§ **Selected extract**
┌────────
Switching

 View Only
last person joined: 3 days ago 

Ask questions and share experiences about EX and QFX portfolios and all switching solutions across your data center, campus, and branch locations.
Expand all | Collapse all

EX Switch Losing ARP Requests

  • 1.  EX Switch Losing ARP Requests

    Posted 01-09-2020 15:29

    SRX <--> EX1 <-­-> MX <--> EX2 <--> ESXi <--> Workstation

     

    I am able to ping from the SRX to the MX interface facing the SRX and to the MX interface facing the workstation but not to the workstation. The workstation is able to ping the MX interface facing it. I setup two analyzer sessions. One to view the ingress and egress traffic on the port the MX connected to and the second to the ingress and egress traffic on the port the ESXI server is connected on.

     

     While trying to have the SRX ping the workstation on the first analyzer port I can see the MX send out an ARP request but no response returned from the workstation. Then looking at the traffic on the second analyzer port I never see the ARP request from the MX going to ESXi and the workstation. However, when trying to ping the MX from the workstation, I can see the ARP request and responses on both ports.

     

    I have beating my head against the wall for a couple days over this issue. Anyone have any ideas on how to fix this?

     

    The SRX interface ae6 with two physical ports, with one port connected to each member of the EX1 virtual chassis.

     

    The MX has interface ae3 with two physical ports, with one port connected to each member of the EX1 virtual chassis. The MX also has interface ae1 with two physical ports, with one port connected to each member of the EX2 virtual chassis. Within the MX ae3 is connected to a VRF routing instance and ae1 is connected to and EVPN virtual switch. The VRF and EVPN routing instances are then connected with an irb interface.
└────────
§ **Task to complete**
According to the forum thread on the EX switch losing ARP requests, which MX interface has its two physical ports connected to the members of the EX2 virtual chassis?

§ **Input data**
┌────────
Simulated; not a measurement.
{"film": "amorphous In–Ga–Zn oxide (In:Ga:Zn = 1:1:2)", "defect": "an oxygen vacancy", "method": "Plane-wave PAW DFT in VASP 6.6.1, with the potentials In_d, Ga_d_GW, Zn, O and H, at 450 eV, in a periodic amorphous cell of about 72 metal atoms, made self-consistent at the one k-point (¼, ¼, ¼). Each run begins with a rough one in PBEsol, which in a charged cell gives a BRMIX warning, as it starts from neutral atoms. Every run is a single point at a structure that r²SCAN relaxed in our DFT code, in a cell that a learned potential had quenched. A defect's structure is a minimum from a search about one site. It needn't be the lowest there, nor its charge the stable one. The cell has one defect for about 100 O, and a uniform background cancels any charge. Its O are matched to the perfect film's by the least movement, which also names any vacant site, and a distance from the defect is from the nearest of that site and its H. r²SCAN and LAK are meta-GGAs, and HSE06 is a screened hybrid. A shift is a core electron's binding energy, as XPS sees it, less its element's mean in the perfect cell. An initial-state shift has no hole, and is that of the depth of r²SCAN's 1s level, for the metals too. A shift with the hole comes from the cost in total energy of taking an electron from one atom's O 1s, In 3d, Ga 2p or Zn 2p shell and out of the cell, while the valence electrons relax, without spin, and the atoms and the other core electrons are held. That cost less the 1s level's depth is set against its mean over eight O, or two atoms of that metal, drawn at random from the perfect cell, and the difference is added to the initial-state shift. A defect's cell is aligned with the perfect one on the levels of the half of the atoms that lie furthest from the defect. The atoms described are any hydroxyl's O, the nearest metal to any H on metal and, where electrons are trapped, the nearby metal or pair of metals whose spheres gain most s electrons in r²SCAN. Beside an H, those must also match the metals that hold the electrons in our DFT code. In a few per cent of traps, the second metal so chosen holds little of them. If that leaves no O or no metal, the most changed one is added, which is that within 4 Å whose 1s level the defect moves most, up or down. In, Ga and Zn count as bonded to O within 2.65, 2.35 and 2.5 Å, and to H within 2.45, 2.2 and 2.25, and H to O within 1.3.", "film's_making": "The film is modelled by 8 cubic, periodic and stoichiometric cells of 162 atoms, with no surface and no hydrogen of their own. A learned potential cooled each from a melt, at 30 K/ps from 1,900 to 700 K, at no pressure. Most compositions were cooled more slowly, but those like this one then tend to crystallise. r²SCAN relaxed the cells to zero pressure, though a cube keeps a shear stress of about 1 GPa, and aged them: it put a vacancy (neutral, and +2) or a proton at each O, or a hydride beside each metal atom, relaxed, undid that and relaxed again, and kept any form that was over 0.04 eV lower with no O–O or metal–metal bond. A wider search can still find lower ones. A sputtered or ALD film isn't made so, and its structure may differ.", "known_errors": "An initial-state shift can have the wrong sign beside a defect: in our first 450 or so defects, r²SCAN's hole added 0.4 to 1.0 eV at a hydroxyl, and took 0.3 to 1.0 eV from a metal with trapped electrons, 0.2 ± 0.1 from a hydride's metal and 0.1 ± 0.2 from an O beside a vacancy. Beside a charged defect that was alone, with no free carriers, the shifts would be roughly 0.2 eV higher for each positive charge and lower for each negative one, which can be 100% of them, and that isn't added. The few drawn atoms leave the zero of the shifts with a hole unsure by about 0.04 eV, or 8% of a shift of 0.5 eV. In five defects' cells, a cutoff of 600 eV or four k-points moved r²SCAN's shifts by at most 0.01 eV, or 2% of their mean size. Between gases, such shifts were within about 5% of those of PySCF with all electrons, though each metal had only two or three gases. No larger cell was tried, and no second code has repeated a film.", "lab_check": "Against hydroxyls' measured O 1s shifts in eight crystalline hydroxides and oxyhydroxides, r²SCAN's were 13% (0.15 eV) off on average, mostly too small, which passes our bar of 25%. LAK's were 11% off, and HSE06's 12%. In amorphous InGaZnO₄, ZnGa₂O₄ and ZnAl₂O₄, seven separations of O 1s from a metal's line, less the same in that metal's own oxide, were 78% (0.19 eV) off in r²SCAN, which misses that bar, though the sources themselves scatter by about 0.3 eV. The shifts of metal–metal bonds in GaSe and InSe had the right sign and were 33% too small, but are too few for a test. No shift at a vacancy or a hydride was checked.", "series": "XPS shifts: oxygen vacancies in amorphous In–Ga–Zn oxide (In:Ga:Zn = 1:1:2)", "cell": {"name": "cell 3, site 122", "atoms_with_no_defect": "In18 Ga18 Zn36 O90", "side_Å": 12.61, "film's_density_g/cm³": 5.67}, "charge": "+2", "metals_about_the_vacant_site_in_the_perfect_film": "InGaZn2", "atoms_within_4_Å_of_the_defect_or_described_below,_by_their_numbers_in_this_cell,_xyz_in_Å": "the vacant site: 0.00 0.00 0.00; Zn 51: -0.56 1.36 0.94; O 138: -1.85 -0.08 1.17; O 154: -0.38 1.95 -1.06; In 15: -1.55 -1.72 0.01; Ga 31: -0.63 0.56 -2.34; O 72: 1.19 1.37 1.75; O 149: -0.87 -1.59 -1.91; O 140: 2.86 -0.14 -0.48; O 112: 1.00 -0.03 -2.93; Zn 62: 2.64 1.66 0.34; O 94: -2.54 0.54 -1.79; Zn 55: 2.53 -2.01 -0.81; O 81: -0.77 -3.04 1.37; Zn 46: 2.58 0.87 -2.30; O 88: -1.87 2.76 1.27; Zn 54: 0.91 0.36 3.44; In 2: -2.47 2.65 -0.93; O 73: 2.19 -2.94 1.17; Ga 18: 0.77 -2.95 2.40; Zn 60: 0.88 3.59 -1.31; O 90: -1.07 0.54 3.78; Ga 30: -2.78 -0.04 2.83", "about_this_form": ["The film doesn't go back once this defect is undone, so its changes include a lasting rearrangement."], "atoms": [{"line": "O 1s of atom 154", "is": "the most changed O within 4 Å", "neighbours_(and_how_many_O_each_metal_has)": "Ga at 1.91 Å (5 O), Zn at 2.08 Å (4 O), Zn at 2.09 Å (4 O), In at 2.21 Å (6 O)", "from_the_defect_Å": 2.25, "in_the_perfect_film": "Ga at 1.91 Å (5 O), Zn at 1.92 Å (4 O), In at 2.09 Å (6 O), Zn at 2.43 Å (5 O)", "moved_from_there_Å": 0.74, "initial-state_shift_in_r²SCAN_eV": 0.35, "of_which_the_change_from_the_perfect_film_eV": 0.92, "shift_with_the_hole_eV": {"r²SCAN": 0.22, "LAK": 0.24, "HSE06": 0.24}}, {"line": "Ga 2p of atom 31", "is": "the most changed metal within 4 Å", "neighbours": "O at 1.83, 1.91, 1.99, 2.03 and 2.20 Å; nearest metal Zn at 2.98 Å", "from_the_defect_Å": 2.49, "in_the_perfect_film": "O at 1.84, 1.91, 1.91, 2.01 and 2.19 Å; nearest metal In at 2.94 Å", "moved_from_there_Å": 0.55, "initial-state_shift_in_r²SCAN_eV": 0.4, "of_which_the_change_from_the_perfect_film_eV": 0.76, "shift_with_the_hole_eV": {"r²SCAN": 0.33, "LAK": 0.34, "HSE06": 0.35}}], "other_atoms_within_4_Å": {"columns": "the atom (and its neighbours), its distance from the defect in Å, its initial-state shift in r²SCAN, and the change in that from the perfect film, in eV", "rows": ["Zn 51 (4 O) 1.75 0.15 0.35", "O 138 (InGaZn, was In2GaZn) 2.19 0.34 0.56", "In 15 (4 O, was 5 O) 2.32 0.59 0.68", "O 72 (Zn4) 2.52 0.67 0.41", "O 149 (In2GaZn) 2.63 0.35 0.68", "O 140 (GaZn3) 2.90 -0.17 -0.08", "O 112 (GaZn2) 3.10 -0.41 0.27", "Zn 62 (4 O) 3.13 0.45 0.26", "O 94 (In2GaZn) 3.15 -0.08 0.51", "Zn 55 (4 O) 3.33 0.54 -0.02", "O 81 (In2Ga) 3.43 0.67 0.13", "Zn 46 (4 O) 3.56 -0.24 0.29", "O 88 (InZn3) 3.57 -0.33 -0.18", "Zn 54 (4 O) 3.58 0.40 0.24", "In 2 (6 O) 3.74 0.20 0.37", "O 73 (InGaZn2, was GaZn3) 3.85 0.66 0.21", "Ga 18 (4 O) 3.88 0.52 0.21", "Zn 60 (4 O) 3.92 0.18 0.52", "O 90 (InGaZn2) 3.96 -0.01 0.10", "Ga 30 (5 O) 3.97 0.23 0.29"]}, "initial-state_shifts_in_r²SCAN_of_the_cell's_89_O": {"mean_change_from_the_perfect_film_of_the_11_within_4_Å_eV": 0.32, "greatest_eV": {"here": 0.73, "at_the_same_sites_in_the_perfect_film": 0.83}, "number_over_+0.8_eV": {"here": 0, "at_the_same_sites_in_the_perfect_film": 1}}, "rough_addition_to_the_shifts_beside_the_defect_if_it_were_alone,_with_no_background_or_free_carriers,_as_a_point_charge_in_the_film's_calculated_static_permittivity_eV": 0.46, "mean_seconds_for_one_hole_on_16_vCPUs,_with_the_last_two_starting_from_r²SCAN's_orbitals": {"the start in PBEsol": 202, "r²SCAN": 324, "LAK": 378, "HSE06": 2054}, "run_times": ["r²SCAN ground state, with core levels and field gradients, in VASP, 2 runs (161 to 162 atoms): 491 to 840 s each on 16 vCPUs (AMD EPYC, Intel Xeon).", "single points with a core hole in r²SCAN, then LAK, then HSE06, in VASP, 2 runs (161 atoms): 2,327 to 3,592 s each on 16 vCPUs (AMD EPYC).", "LAK ground state, with core levels and field gradients, in VASP (161 atoms): 808 s on 16 vCPUs (AMD EPYC).", "HSE06 ground state, with core levels and field gradients, in VASP (161 atoms): 3,285 s on 16 vCPUs (AMD EPYC)."]}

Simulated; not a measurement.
{"formula": "Ba2Ag2AsP", "space_group": "P-6m2", "property": "band gap", "method": {"name": "HSE06, without phonons or spin–orbit coupling, but for the values that name the coupling", "program": "dft", "known_error": "In our tests on 80 compounds of Cu or Ag, HSE06 missed the measured gap by 0.35 eV on average, and was usually too narrow."}, "values": {"band_gap_eV": 0.79, "gap_type": "indirect", "valence_top_at": "Γ", "conduction_bottom_at": "M", "least_direct_gap_eV": 0.9, "least_direct_gap_at": "Γ", "band_gap_with_spin_orbit_eV": 0.75}, "structure": {"cell": {"a": 4.548, "c": 8.881}, "sites": [["Ba", "2g", 0, 0, 0.2468], ["Ag", "1c", "1/3", "2/3", 0], ["Ag", "1f", "2/3", "1/3", 0.5], ["As", "1d", "1/3", "2/3", 0.5], ["P", "1e", "2/3", "1/3", 0]], "relaxed_in": "r²SCAN+rVV10", "starting_structure": "a calculated one from the Open Quantum Materials Database"}, "ground_state": {"method": "r²SCAN+rVV10", "program": "dft", "energy_above_hull_meV_per_atom": 4, "band_gap_eV": 0.45, "magnetic_order": "none"}, "notes_on_the_results": {"notes": ["The gap with spin–orbit coupling is HSE06's, less the 0.04 eV that the coupling takes from the gap in r²SCAN on this structure."]}, "run_times": {"this_property": ["HSE06 single point with band energies (6 atoms, 108 k-points, bands at 2 k-points): 25 s on 16 vCPUs (AMD EPYC).", "r²SCAN single point, 2 runs (6 atoms): 5 s (75 k-points) and 9 s (320 k-points) on 4 vCPUs (AMD EPYC).", "r²SCAN single point with band energies, 2 runs (6 atoms, 196 k-points): 13 s (bands at 8 k-points) and 26 s (bands at 76 k-points) on 4 vCPUs (AMD EPYC).", "r²SCAN+SOC single point with band energies (6 atoms, 108 k-points, with a search for the band edges over many further k-points): 17 s on 16 vCPUs (AMD EPYC).", "Together these used 15 vCPU-minutes.", "Of these, the runs added for a study of the band edges with spin–orbit coupling (methods run: r²SCAN, r²SCAN+SOC) used 8.1 vCPU-minutes.", "A calculation may also rest on runs that weren't added for it."]}}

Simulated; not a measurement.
{"formula": "Mg2SnS4", "space_group": "Pnma", "property": "point defect", "of": {"defect": "Sn on S's site", "site": ["S", "8d", 0.1683, 0.5041, 0.2428]}, "method": {"name": "HSE06 supercell at one k-point, with the atoms held where r²SCAN left them after a search in PBEsol, and corrected for its size", "program": "VASP 6.6.1, with our DFT code for the band gap and the permittivities, and pydefect 0.10.1 for the correction"}, "notes": ["The remaining notes are on the crystal's structure and ground state.", "The gap in r²SCAN is typically 20 to 30% too narrow, by our tests."], "caution": "Some of these results are doubtful; see the notes after them.", "values": {"host_band_gap_eV": 3.24, "stable_charges": null, "transition_levels": [{"charges": "+4/+3", "above_valence_band_eV": 0.1, "below_conduction_band_eV": 3.14}, {"charges": "+3/+2", "above_valence_band_eV": 0.72, "below_conduction_band_eV": 2.52}, {"charges": "+2/+1", "above_valence_band_eV": 2.05, "below_conduction_band_eV": 1.19}, {"charges": "+1/0", "above_valence_band_eV": 2.08, "below_conduction_band_eV": 1.16}, {"charges": "0/-2", "above_valence_band_eV": null, "below_conduction_band_eV": null}]}, "structure": {"cell": {"a": 13.011, "b": 7.541, "c": 6.242}, "sites": [["Mg", "4a", 0, 0, 0], ["Mg", "4c", 0.2306, 0.25, 0.4987], ["Sn", "4c", 0.41, 0.25, 0.9247], ["S", "4c", 0.0752, 0.25, 0.7511], ["S", "4c", 0.4078, 0.25, 0.3036], ["S", "8d", 0.1683, 0.5041, 0.2428]], "relaxed_in": "r²SCAN", "starting_structure": "a calculated one from the Materials Project"}, "ground_state": {"method": "r²SCAN", "program": "our DFT code", "energy_above_hull_meV_per_atom": 10, "magnetic_order": "none"}, "notes_on_the_results": {"notes": ["Charges from +4 to −2 were calculated, in a supercell of 56 atoms whose images lie 9.8 Å apart. There, at one mean-value k-point, away from Γ, VASP relaxed 24 defect structures with PBEsol, and then, with r²SCAN, the best at each charge that the defect held. A relaxation stops, often at its first step in the second functional, once it is predicted to gain under 4 meV more in the first or 8 meV in the second, and that gain is counted. One that runs out of steps may have up to 50 meV left. The size correction (after Kumagai and Oba) uses a static permittivity of 9.5 to 10.8 by axis. Of three sites it is on the one that is lowest at a charge of −2, by 0.50 and 2.00 eV in PBEsol. Its other charges were started only there, and on another site its levels may differ.", "VASP then ran HSE06 on eight of the defect's structures and on the perfect cell, with the atoms held. Those are the states that were stable in r²SCAN or might become so, and the hybrid hasn't tested any other charge. The valence-band top is the perfect cell's highest level, moved by r²SCAN's step from its k-point to the true top, and the gap of 3.2 eV is HSE06's by our DFT code. These values leave out spin–orbit coupling, which hardly changes the ground state's gap.", "The study in r²SCAN has these doubts. At a charge of +1 the electron is loosely trapped. In our tests such ones came out up to 1.1 eV deeper than in HSE06, so that charge's energy and levels aren't settled. At a charge of −2, but for the move of the conduction-band bottom to HSE06's, electrons are bound hardly more deeply than in the perfect crystal, if at all, and may lie on the host. So that charge isn't counted. That charge may be the lowest in mid-gap, so the energy there isn't settled. Whether a charge more negative than 0 is stable isn't known, since that turns on an energy that this method can't give. The hybrid ran only on its structures, so a level beside a charge of −2 isn't settled here either.", "As the Fermi level rises through the gap, the defect's charge seems to go from +4 to +3, then +2, then +1, then 0, then −2. (+4/+3) lies 0.10 eV above the valence-band top and 3.14 eV below the conduction-band bottom. (+3/+2) lies 0.72 eV above the valence-band top and 2.52 eV below the conduction-band bottom. (+2/+1) lies 2.05 eV above the valence-band top and 1.19 eV below the conduction-band bottom. (+1/0) lies 2.08 eV above the valence-band top and 1.16 eV below the conduction-band bottom. (0/−2) isn't settled, and came out 2.71 eV above the valence-band top and 0.53 eV below the conduction-band bottom. It takes more than one electron at once (negative U), and there the charge −1 lies 0.20 eV higher.", "Counting from the valence-band top, the study from r²SCAN's energies, in the same gap, has (+3/+2) at 0.76 eV; (+2/+1) at 1.63 eV; (+1/0) unsettled at 2.51 eV; (0/−2) at 2.70 eV. That study's energy at a charge of +1 isn't plain r²SCAN's, whose self-interaction tends to spread a carrier. The trapped electron's energy is taken from its orbital, as calculated in the same structure without that carrier. Not all of that study's levels are settled.", "At a charge of −2, it has 3 S at 2.59 to 2.92 Å, 1 Sn at 3.00 Å and 1 Mg at 3.13 Å, where S had 1 Sn at 2.40 Å and 3 Mg at 2.62 to 2.74 Å (of which 2 Mg are now 3.37 to 3.59 Å away), and lies 0.9 Å off the site, and one Mg atom has moved 1.6 Å away from the defect's site. At a charge of 0, it has 4 S at 2.61 to 2.94 Å, where S had 1 Sn at 2.40 Å and 3 Mg at 2.62 to 2.74 Å (of which 3 Mg are now 3.31 to 3.43 Å away and 1 Sn is now 3.38 Å away), and lies 1.5 Å off the site, and one Mg atom has moved 1.3 Å away from the defect's site. At a charge of +1, with one unpaired electron and 68% of the atoms' spin on one Sn and two S, it has 4 S at 2.60 to 3.14 Å, where S had 1 Sn at 2.40 Å and 3 Mg at 2.62 to 2.74 Å (of which 3 Mg are now 3.40 to 3.47 Å away and 1 Sn is now 3.39 Å away), and lies 1.6 Å off the site, and one Mg atom has moved 1.3 Å away from the defect's site. At a charge of +2, it has 3 S at 2.57 to 2.80 Å, where S had 1 Sn at 2.40 Å and 3 Mg at 2.62 to 2.74 Å (of which 3 Mg are now 3.48 to 3.63 Å away and 1 Sn is now 3.46 Å away), and lies 1.6 Å off the site, and one Mg atom has moved 1.4 Å away from the defect's site. At a charge of +3, with one unpaired electron and 37% of the atoms' spin on one Sn, it has 3 S at 2.52 to 2.65 Å, where S had 1 Sn at 2.40 Å and 3 Mg at 2.62 to 2.74 Å (of which 3 Mg are now 3.37 to 3.87 Å away and 1 Sn is now 3.46 Å away), and lies 1.6 Å off the site, and one Mg atom has moved 2.0 Å away from the defect's site.", "With self-interaction taken out, the study in r²SCAN traps an electron 1.61 eV from the conduction-band bottom, at a charge of +1. Methods can differ by half an eV or more on such a carrier, even on one structure.", "That near the valence-band top, and at so high a charge, (+4/+3) may not lie in the gap at all, given the error of the correction for the cell's size.", "No charge more positive than +4 was calculated, though it may reach one, so a level may be missing. Only the nearest neighbours are listed, so longer bonds may be left out.", "The charge +1 is stable by only 0.02 eV, which is within this method's error, so it may not be stable at all. HSE06 often makes so wide a gap too narrow, by a few tenths of an eV or, in the widest, by over 2 eV, so levels may lie further from one edge or both than is given, and one just inside the true gap may be missed."], "on_the_method": {"known_error": "This sort of defect wasn't checked systematically, but donors' levels deeper than 0.1 eV were 0.3 eV from measured ones on average, and anion vacancies' 0.5 eV."}}, "run_times": {"this_property": ["Our DFT code, r²SCAN single point (28 atoms, 18 k-points): 11 s on 4 vCPUs (AMD EPYC).", "Our DFT code, HSE06 single point (28 atoms, 18 k-points): 98 s on 32 vCPUs (Intel Xeon).", "Our DFT code, r²SCAN single point with band energies (28 atoms, 32 k-points, bands at 4 k-points): 16 s on 4 vCPUs (AMD EPYC).", "Our DFT code, r²SCAN DFPT Γ-point phonons, permittivity and Born charges with their ground state (28 atoms, 24 k-points, further k-points of its own for the field's response): 2.8 min on 16 vCPUs (AMD EPYC).", "pydefect, finite-size charge corrections, 36 runs: 2 to 3 s each on 4 vCPUs, summing to 77 s.", "Its runs, timed or not, include those on the perfect crystal, and the semilocal search for the defect's structures."]}}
└────────
§ **Response area**
ae1